Leadership: Women Running Combat Operations


April 21, 2011: Recently, another female military pilot rose high enough in rank to command a combat unit. And not for the first time, that combat unit was in combat. U.S. Air Force major general Margaret Woodward, commander of the 17th Air Force (the U.S. Air Force component of Africom) commanded U.S. air operations over Libya. The air combat began on March 19th, preceded by several weeks of planning and moving in ships and aircraft. The U.S. handed control of air operations over to NATO at the end of March, and withdrew nearly all its combat aircraft. But American transports, aerial tankers and electronic warfare continued to operate off Libya.

Woodward entered the air force in 1982, and spent most of her career flying transports or aerial tankers. She has commanded non-combat units as well. Some in the air force were upset that a non-combat flier was put in charge of a combat operation like this, but American operations were carried out efficiently. Woodward probably got the Africom job because that part of the world largely involves U.S. transports being used for tricky situations. Woodward had a reputation for handling air support units well. But a woman commanding a numbered air force is part of a trend.

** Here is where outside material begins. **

DFT results

DFT (PBEsol) run on TiMnCo4Zn2(111) surface (P4/mmm) finished: surface energy = 2.63 J m⁻²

For example, last year, for the first time, a female officer served as CAG (commander of the air group on an aircraft carrier.) This was no surprise to those in navy. It's a situation that's been developing for decades. In the mid 1970s, the U.S. Navy began letting women into Annapolis (the Naval Academy) and flight school. Some three decades later we have women commanding combat aircraft squadrons, cruisers, an amphibious task force (expeditionary strike group) and a strike group (a carrier task force.) The same pattern was seen in the air force and army aviation.

The newly appointed CAG captain Sara Joyner had, two years earlier been F-18 pilot Commander Joyner. At that time, she had just completed a tour as the first female commander of a navy combat squadron (VFA 105). This included a seven month cruise to the Persian Gulf aboard the USS Harry S. Truman, where her dozen F-18Cs flew about 412 hours each. The squadron had 245 officers and sailors, including pilots and maintenance personnel. The squadron commander flew combat missions, in addition to running the squadron.

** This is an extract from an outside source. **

DFT results

With HSE06 hybrid DFT, we obtain for MgZn2SnSe4 in I-42m (remark: doubtful: the cell and its end members may not have kept one structure) an energy of mixing from Zn3SnSe4 and Mg3SnSe4 in the I-42m structure of 11.91 meV/atom. With HSE06 hybrid DFT, we obtain for Mg2ZnSnSe4 in I-42m (remark: doubtful: the cell and its end members may not have kept one structure) an energy of mixing from Zn3SnSe4 and Mg3SnSe4 in the I-42m structure of -5.556 meV/atom.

crystal  space group  method  result
BeCN2  I-42d  r2SCAN  basal-plane hole effective mass 4.7 m0; effective hole mass along the crystallographic c axis 0.84 m0
C22H32Na2O16  P-1  r²SCAN+rVV10  hole mass along an axis tilted 24° from [110] 35 m0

Joyner had been in the navy since 1985, when she entered the Naval Academy. She was a flight instructor in 1993, when the Department of Defense changed its policy and allowed women to fly combat missions. When she took over VFA 105, she already had 3,000 hours in the F-18, and 600 carrier landings. Another female Naval Academy graduate (Class of 1985) received an even more senior naval aviation command. Last year, Rear Admiral Nora Tyson took command of Task Force 73 (CVN USS George H W Bush and escorts). This was another first.

There have also been some less memorable firsts. Like the removal of a female captain of a warship for abusive treatment of the crew, and her demeanor and temperament in general. The relieved captain, of the cruiser USS Cowpens, was also a 1985 Naval Academy graduate, and she was relieved as she was at the end of her tour of duty on the Cowpens, and in the process of turning over command to another officer. The dismissed captain went off to her next assignment, as a staff officer.

Women have only been allowed on combat ships since 1994. Once women were allowed to fly combat aircraft, it was only a matter of time before some of them rose to command positions. Currently, about ten percent of navy officers are female, as are nine percent of enlisted personnel. Only 4.2 percent of navy aviators (pilots) are women, as are 6.9 percent of flight officers (non-pilot aircrew). In the air force, five percent of pilots are women.